Musically I am myopic.  No eclectic across the gamut stuff for me.  I don't like opera (unless it's Meat Loaf type opera), Country is OK (just OK), not prone to dance or disco.   You can have your rap and Southern rock is just too damn foot-stomping' for me.   Give me bluesy rock with melodies that rip your heart out.   Some people like to get expressive with their music.  This usually takes the form of bodily gyrations, twisting, flailing limbs and doing a groove thang that lets the inner Lynyrd Skynyrd out.   For me, however, music is terribly personal.  I'd rather be alone, with my 8th beer, wallowing in my life's mistakes,  attempting to reach the inner onion before the layers were formed.

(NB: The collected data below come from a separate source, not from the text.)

trigonal PrZn2P2 in P-3m1, (10-13) surface by r2SCAN meta-GGA → work function Φ 3.85 eV
ilmenite-type zinc metastannate, temperature: 300, mass of: Zn, mass: 45.0 by Boltzmann equation in the hybrid HSE06, with Zn's mass set to 45 → proportion of lattice thermal conductivity due to interband phonon tunnelling at room temperature (Boltzmann transport, HSE06, modified mass for one element) 5.47 %, four-phonon scattering fraction for heat-carrying phonons at room temperature (BTE, HSE06, one element's mass changed) 12.8 %, median mean free path for heat conduction at room temperature from the phonon Boltzmann equation with HSE06 and a modified mass for one element 41.1 nm, a-axis lattice thermal conductivity at room temperature (BTE, HSE06, atomic mass of one element modified) 7.71 W/mK, HSE06 phonon thermal conductivity in the b direction at room temperature from Boltzmann transport theory with one element's mass artificially altered 7.71 W/mK, lattice thermal conductivity along the c axis at room temperature (BTE, HSE06) with the atomic mass of one element altered 5.47 W/mK
triclinic Cu3In3O8 in P-1 by r2SCAN+rVV10 → E_f -1.15 eV per atom
tetragonal BaSrZn in P4/nmm by r2SCAN with the coupling to phonons → Sommerfeld coefficient γ (r2SCAN, SOC-corrected where applicable) 8.87 mJ/(mol K²)
tetragonal Pb3Sn in P-4m2, (100) surface by r2SCAN meta-GGA → surface energy γ 0.41 J m-2
rhombohedral Sb2Te2S in R-3m by HSE06 hybrid DFT → computed minimum direct band gap 0.46 eV
tetragonal TaNi4P2 in P42/mnm by r2SCAN meta-GGA → volumetric mass density 9.86 g/cm^3, decomposition energy (negative if stable) 3 meV/atom, crystal binding energy relative to isolated atoms 5.34 eV per atom, DOS at E_F 0.62 per eV per atom
vanadium aluminum carbide MAX phase in P63/mmc, (10-10) surface by r2SCAN meta-GGA → surface energy γ 2.31 J m-2
tetragonal BaLa2PtO5 in P4/mbm by r2SCAN meta-GGA → net spin moment 0.00 μB per atom
CuZn7 in Fm-3m by r2SCAN meta-GGA → bulk modulus 99 GPa
tetragonal AgHg2AlS4 in I-4 by HSE06 hybrid DFT → computed bandgap 1.50 eV
tetragonal ordered Mg0.25Hg0.75S in I-42m by HSE06 hybrid DFT → computed minimum direct band gap 1.37 eV
Bi4Te2Se in R-3m by r2SCAN+D4, with independent particles → extinction coefficient k of the film at 248 nm 2.19, film refractive index at 248 nm 0.72
Li2ZrWO6 in R3, (11-26) surface by DFT (PBEsol) → surface energy γ 1.26 J m-2
orthorhombic Mg2CdS3 in Fdd2 by r2SCAN+rVV10 (remark: without LO-TO splitting) → highest optical phonon frequency at Γ 388 cm⁻¹
MgCdSi2As4 in I-4 by HSE06 hybrid DFT → computed bandgap 1.88 eV
monoclinic LuYO2(O2) in Cm, (11-1) surface by r2SCAN+rVV10 → surface energy γ 1.21 J m-2
SrNi2F6 in P-31m, temperature: 300 by HSE06 hybrid DFT (remark: without scattering by spins) → phonon thermal conductivity in the direction of highest conductivity at room temperature from HSE06 Boltzmann transport calculations 5.52 W/mK, average lattice thermal conductivity without isotope scattering at room temperature from the Boltzmann transport equation using HSE06 5.03 W/mK, lattice contribution to the a-axis thermal conductivity at room temperature (HSE06 + BTE) 5.52 W/mK, lattice thermal conductivity along the b axis at room temperature from the Boltzmann transport equation with HSE06 5.52 W/mK, phonon thermal conductivity along c at room temperature from Boltzmann transport calculations with the HSE06 hybrid functional 3.99 W/mK
orthorhombic Mg3MoN4 in Pmn21 by HSE06 with spin-orbit coupling where it matters, over all directions → average electron effective mass 3.51 m_0
monoclinic Mg6SeS5 in C2/m by r2SCAN meta-GGA → bulk modulus 77 GPa
β-boron oxide by r2SCAN meta-GGA → rigidity modulus 171 GPa, E-modulus 386 GPa; vs observed: B2O3 (amorphous, glass): shear modulus = 6.7 GPa (ultrasonic), Young's modulus = 17.4 GPa (ultrasonic)
hexagonal HfZnGa in P-6m2, gap: HSE06, wavelength: 365, period: 100, width: 30, height: 150 by PBEsol, with independent particles → film refractive index at 365 nm 3.55, extinction coefficient k of the film at 365 nm 2.91
hexagonal gadolinium indate by derived from displacements and Berry phases for the dielectric response (r2SCAN) → lowest polar phonon frequency 115 cm⁻¹
LuN in Fm-3m, temperature: 300 by PET-MAD, anharmonic (SCPH), static frequency at 300 K, on a structure that the potential relaxed and DFT didn't → static SCPH frequency of the lowest zone-center optical mode at room temperature using an MLIP 320 cm⁻¹
monoclinic Na5SiAs3 in P21/c by perturbation theory (r2SCAN) → ε_∞ (AMSET input) 7.2
rhombohedral Pb3Bi2Se6 in R-3m by vdW-DF3-opt2 → E_f -0.47 eV per atom
cubic CuTi4Se8 in F-43m by r2SCAN+rVV10 (remark: the magnetic order is undecided) → largest atom-resolved magnetic moment 0.13 Bohr magnetons, saturation magnetic polarisation J_s 0.02 T, Fermi-level spin polarization magnitude 44 %, energetic preference for ferromagnetism over the lowest-lying alternative ordering 0.0 meV per magnetic atom
tetragonal MnCo5Ga2 in I4/mmm by r2SCAN, with independent particles → extinction coefficient k of the film at 193 nm 2.01, film refractive index at 193 nm 1.94
Zr3NbC in C2/m, (010) surface by r2SCAN meta-GGA → work function Φ 3.90 eV
monoclinic Li4Cr5Ti3O16 in Cm by r2SCAN+U → phonon mean free path at 50% cumulative lattice thermal conductivity at room temperature (BTE, r2SCAN+U) 42.8 nm, four-phonon contribution to the total scattering rate of heat-carrying phonons at room temperature (BTE, r2SCAN+U) 10.5 %
tetragonal PbAl2S4 in I422 by a fit to the RPA's screening (on r2SCAN's bands) → screening wavenumber 1.20 Å⁻¹
orthorhombic Cr2AlB2 in Cmmm by r2SCAN meta-GGA → largest atom-resolved magnetic moment 0.75 Bohr magnetons, saturation magnetic polarisation J_s 0.00 T, Fermi-level spin polarization magnitude 0.00 %, energetic preference for ferromagnetism over the lowest-lying alternative ordering -5 meV per magnetic atom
When C20H28CoNa2O26 [P-1] is calculated with r2SCAN+U+rVV10, the electron effective mass is 6.30 m_e.
We ran r2SCAN+rVV10 on TlCaSeI [R3m] and found that its distance to the next valence band is 0.70 eV.
When CrMn2F6 [P4_2/mnm] is calculated with r2SCAN+U, the gap slope with pressure is -3.6 meV/GPa, the calculated gap slope with log volume is 0.35 eV, the calculated least direct gap slope with log volume is 0.32 eV, the log moment slope with log volume is 0.06 and the hydrostatic bulk modulus is 96.5 GPa.
We ran DFT (r2SCAN) on Zn2CuSc [F-43m] and found that its formation energy is -0.30 eV/atom.
We ran DFT (r2SCAN) on Ga4AuNi3La2 [P-4m2] (remark: metallic, and in good metals electrons carry most of the heat) and found that its bulk over shear modulus is 5.00, its longitudinal sound speed is 3.97 km/s, its transverse sound speed is 1.58 km/s, its mean sound speed is 1.79 km/s, its Debye temperature is 202 K and its minimum lattice thermal conductivity is 0.57 W/(m K).
When Y5Ge2Bi2 [Cmce] is calculated with r2SCAN+rVV10, the nearest neighbours (Y–Ge) is 2.91 Å and the nearest neighbours (Y–Bi) is 3.13 Å.
We ran DFT (r2SCAN) on NpSiH [Cmcm] and found that its electrons per atom (filled shells, Np 6d) is 2.4, its band centre from the Fermi level (filled shells, Np 6d) is -3.68 eV, its electrons per atom (filled shells, Np 5f) is 4.1, its band centre from the Fermi level (filled shells, Np 5f) is -1.11 eV, its electrons per atom (filled shells, Si 3p) is 2.7 and its band centre from the Fermi level (filled shells, Si 3p) is -3.28 eV.
We ran r2SCAN+U on MoBa2F8 [C2/m] and found that its gap slope with pressure is -4.5 meV/GPa, its calculated gap slope with log volume is 0.22 eV, its calculated least direct gap slope with log volume is -0.08 eV, its log moment slope with log volume is 0.02 and its hydrostatic bulk modulus is 49.2 GPa.
When Y3AuSe2 [Immm] is calculated with r2SCAN+rVV10, the mean Bader basin volume (Y) is 15.8 Å³, the mean Bader basin volume (Au) is 36.4 Å³ and the mean Bader basin volume (Se) is 31.6 Å³.
We ran r2SCAN+rVV10 on K2ICl [R-3m] and found that its distance to the next valence band is 0.00 eV.
When In4PdCa5 [P4/mmm] is calculated with DFT (r2SCAN), the resistivity times mean free path along worst axis is 15.9 ×10⁻¹⁶ Ω m².
When Mg2NiSe2O6Cl2 [C2/m] is calculated with r2SCAN+U, the energy above hull is 59 meV/atom and the density is 3.73 g/cm³.
We ran DFT (r2SCAN) on TiCu2BaS4 [I222] and found that its r2SCAN gap without the coupling is 0.87 eV.
When MnCrWTa [F-43m] is calculated with DFT (r2SCAN), the mean Bader basin volume (Ta) is 14.0 Å³, the mean Bader basin volume (W) is 17.3 Å³, the mean Bader basin volume (Cr) is 11.6 Å³ and the mean Bader basin volume (Mn) is 12.6 Å³.
We ran DFT (r2SCAN) on AgRh5Mg6 [Cmmm] and found that its mean Bader charge (Mg) is 1.58 e, its mean Bader charge (Rh) is -1.69 e and its mean Bader charge (Ag) is -1.04 e.
When ZnAg4Sr5 [P4/mmm] is calculated with DFT (r2SCAN) (remark: metallic, and in good metals electrons carry most of the heat), the bulk over shear modulus is 2.00, the longitudinal sound speed is 3.13 km/s, the transverse sound speed is 1.72 km/s, the mean sound speed is 1.91 km/s, the Debye temperature is 184 K and the minimum lattice thermal conductivity is 0.38 W/(m K).
We ran r2SCAN+rVV10 on In3SbTe2 (indium antimony telluride) [Immm] and found that its band centre from the Fermi level (filled shells, Sb 5p) is -2.82 eV, its electrons per atom (filled shells, Te 5s) is 1.7, its band centre from the Fermi level (filled shells, Te 5s) is -11.55 eV, its electrons per atom (filled shells, Te 5p) is 4.3 and its band centre from the Fermi level (filled shells, Te 5p) is -3.18 eV.
When Zn6TiMg2 [P6/mmm] is calculated with DFT (r2SCAN), the interband ε2 (0.5 eV) is 68, the interband ε2 (0.75 eV) is 57, the interband ε2 (1 eV) is 38, the interband ε2 (1.25 eV) is 46, the interband ε2 (1.5 eV) is 42 and the interband ε2 (2 eV) is 26.
When ZnCaAsF [P4/nmm] is calculated with DFT (r2SCAN), the bulk modulus is 66 GPa.
When SrAl2S4 [I422] is calculated with r2SCAN shifted to the HSE06 gap, the refractive index at 589 nm (across c) is 2.12 and the refractive index at 589 nm (along c) is 2.19.
We ran DFT (r2SCAN) on CaBi2O4 [C2/m] and found that its mean Bader basin volume (Ca) is 12.0 Å³, its mean Bader basin volume (Bi) is 22.7 Å³ and its mean Bader basin volume (O) is 15.6 Å³.
We ran r2SCAN+rVV10 on MgBiKS3 [P2_1/m] and found that its electron mass (along b) is 0.29 m_e, its electron mass (at 4° from [101]) is 1.2 m_e and its electron mass (at 2° from [10−1]) is 14 m_e.
We ran DFT (r2SCAN) on Pd3NiZr3As4 [Pm] and found that its elastic constant (C46) is 3.0 GPa.
When CuCaSbSe3 [P2_1/m] is calculated with DFT (r2SCAN), the nearest neighbours (Cu–Se) is 2.47 Å, the nearest neighbours (Sb–Se) is 2.81 Å and the nearest neighbours (Ca–Se) is 3.01 Å.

This is not shit-kickin' stuff.  It is deep, melancholy, mostly slow.  It reflects my nature.  Music, like movies and art, should strike a chord, and with me that chord isn't found on a dance floor, rollicking with your partner or karaoke bar.  For me it's found on a lonesome highway, music turned way up, screaming occasional lyrics between tears thinking about the past, thinking about what could have been, thinking... One more thing.  My old neighbor used to say that lyrics were more important than the melody.  It may be for him, but for me its the musical notes, and how they jam together to reach inside and move you. and make you cry.    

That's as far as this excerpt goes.